Shooting Industry Foundation of Australia CEO James Walsh said the proposed laws not only had a number of very concerning anti-shooter measures, they took WA further away from compliance with the National Firearms Agreement.
“This was the perfect opportunity to seek consistency — the Minister had an opportunity to bring WA in line with rest of the country and he’s chosen not to,” he said.
“Given the NFA is about a nationally consistent approach, you have to query why WA is doing something totally different to the rest of the country.”
Mr Walsh said to add insult to injury, it was clear the new laws were not evidence based, and were not actually going to have a positive impact on public safety.

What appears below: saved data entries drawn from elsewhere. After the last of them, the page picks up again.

First-principles data

When an O atom (bonded to 1 In, 1 Ga and 1 Zn; to 2 In, 1 Ga and 1 Zn without the defect; 2.40 Å from the defect) at an O vacancy holding one H (charge -1; as H on metal; the missing O was bonded to 1 In and 2 Zn; nearest metals Zn at 1.2 Å, In at 1.9 Å, Zn at 2.1 Å, Ga at 3.1 Å and Zn at 3.7 Å) in InGaZnO₄ (amorphous, low density, 5.53 g/cm³) is calculated with r²SCAN (remark: such values missed their lab check; a learned potential made the glass; metals trap two of the electrons, and in HSE06 such forms are almost never as stable as charge +1; includes a lasting rearrangement of the glass), the ¹⁷O quadrupole coupling C_Q (eQV_zz/h) is 4.52 MHz and the asymmetry parameter η of the electric field gradient tensor is 0.57.
We ran LAK on r²SCAN geometries on an O atom (neighbours Ga at 1.89 Å (which has 4 O), Ga at 1.91 Å (4 O), Ga at 1.96 Å (5 O); 2.47 Å from the defect) at an O vacancy (charge +2; the missing O was bonded to 3 Ga; nearest metals Ga at 2.2 Å, Ga at 2.2 Å, Ga at 2.8 Å, Ga at 3.3 Å and Zn at 3.4 Å) in amorphous Ga-Zn oxide (Ga:Zn = 2:1) (remark: such values missed their lab check; a learned potential made the glass; includes a lasting rearrangement of the glass; the sign means little, as η is near 1) and found that its ¹⁷O quadrupole coupling C_Q (eQV_zz/h) is 4.87 MHz and its asymmetry parameter η of the electric field gradient tensor is 0.90.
With hybrid DFT (HSE06), we obtain for MgGa2SSe3 (space group P1, triclinic) ([001] axis strained by +2%, remaining dimensions unchanged) a mean distance to the nearest neighbour of 2.379 Å and a longest distance from Ga to its first shell of neighbours of 2.430 Å.
Calculations on a two-dimensional (2D) nanosheet of In2BrI with DFT (r2SCAN) yield a mean distance to the nearest neighbour of 3.049 Å, a height between the outermost atoms of 6.258 Å, a lattice constant a of 4.265 Å and a mean distance from the In site to its 7 nearest neighbours of 3.472 Å.
Calculations on C4H4N8O2 (space group P21/c, monoclinic) ([001] axis strained by +2.4%, remaining dimensions unchanged) with HSE06+D3 yield a mean distance to the nearest neighbour of 1.167 Å, a shortest distance from N to its first shell of neighbours of 1.020 Å and a longest distance from N to its first shell of neighbours of 1.408 Å.
Calculations on CrAsSe (space group Pca21, orthorhombic) (spiral order, spins rotating in 90° steps) with DFT (PBEsol) yield a mean distance to the nearest neighbour of 2.473 Å.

1. clean (110) surface of tungsten, surface W atom (bonded to 10 W, and to F of the adsorbate; 0.1 Å above the adsorbate-free surface's top heavy atom; one of 3 alike) beside intact adsorbed HfF4, adsorbate coverage of 0.88 per nm²: PBEsol ΔSCF on r2SCAN+rVV10 geometries (remark: its lab check passed, but had no case like this) tungsten 4f7/2 electron binding energy below the Fermi level after calibration against a single experimental peak 31.51 eV, W 4f7/2 core-level shift with respect to the substrate line 0.12 eV
2. InGaZnO4 in the amorphous phase, O atom (bonded to 2 In and 1 Ga; 3.39 Å from the defect) at an O vacancy (charge 0; the missing O was bonded to 3 In and 1 Zn; nearest metals Zn at 1.6 Å, In at 1.6 Å, In at 2.3 Å, In at 2.5 Å and Ga at 3.6 Å): HSE06 on r2SCAN geometries (remark: such values missed their lab check; a learned potential made the glass) ¹⁷O QCC (C_Q) 5.43 MHz
3. Mg at the Σ5 symmetric tilt grain boundary on the (210) plane with [001] tilt axis in fcc Cu, substitutional at the most open Cu site, one solute per 0.86 nm²: DFT-r2SCAN (remark: this method missed its lab check) E_seg relative to a substitutional site in bulk Cu (negative if bound) -0.58 eV
4. H2S adsorbate on a clean TiC(100) substrate, not dissociated, surface concentration 0.82E14 cm-2: RPBE (remark: the same calculation in r2SCAN+rVV10 missed its lab check; at best metastable, as a reacted form is lower in r2SCAN+rVV10) electronic adsorption energy ΔE_ads, exothermic negative -0.09 eV
5. reaction 2 MoOCl4(g) + 7 SiH2I2(g) → MoSi2(s) + MoO2Cl2(g) + 3/2 SiCl4(g) + 7/2 SiI4(g) + 7 H2(g): ωB97M-V with measured sublimation enthalpies and rev-vdW-DF2's formation energy of the solid (remark: this method missed its lab check) change in enthalpy on reaction, ΔH, at 298 K -7.66 eV
6. gas-phase dissociative electron attachment e⁻ + AlMeBr2 → AlMeBr⁻ + Br: r2SCAN-D4//ωB97X-D3(BJ) (remark: not checked against measurements) thermodynamic threshold (T = 0 K) 2.90 eV
7. Si4O5N2 glass, one NO molecule, at the minimum-energy site of one simulation cell, centre 2.79 Å from the closest atom of the guest-free glass, closest contact N···O = 2.72 Å: PBE0-D3(BJ) on r2SCAN+rVV10 geometries (remark: not checked against measurements; a learned potential made the glass; the search can miss sites where the gas takes an electron or reacts; a structure isn't fully relaxed) energy of solution from the gas phase (negative if energetically favourable) -0.12 eV
8. hexagonal SnTaS2 (tin tantalum sulfide) (P6_3/mmc, No. 194), r2SCAN-relaxed structure: r2SCAN with spin–orbit coupling average carrier speed at the Fermi level 8.75 ×10⁵ m/s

“There’s no going after the criminals here — they’re going after the law-abiding people, they’re going after the easy targets,” he said.
While the WA Government has said the draft laws are open for community consultation until November 14, Shooters Union Australia president Graham Park said nobody really believed the government would listen to what shooters had to say about the proposed laws.
“This is the same state government that had identifiable maps showing where Perth gun owners lived published on the front page of the newspaper, and they just shrugged when people rightly complained about the very real threat to licensee safety they had created,” he said.
“We don’t believe for a moment that the WA Government will seriously take on feedback from us or other firearms users regarding their new laws, and any minor tweaks they do make will be on largely inconsequential stuff that will act as a fig leaf so they can pretend they did some consultation with people before they ram the laws home anyway.”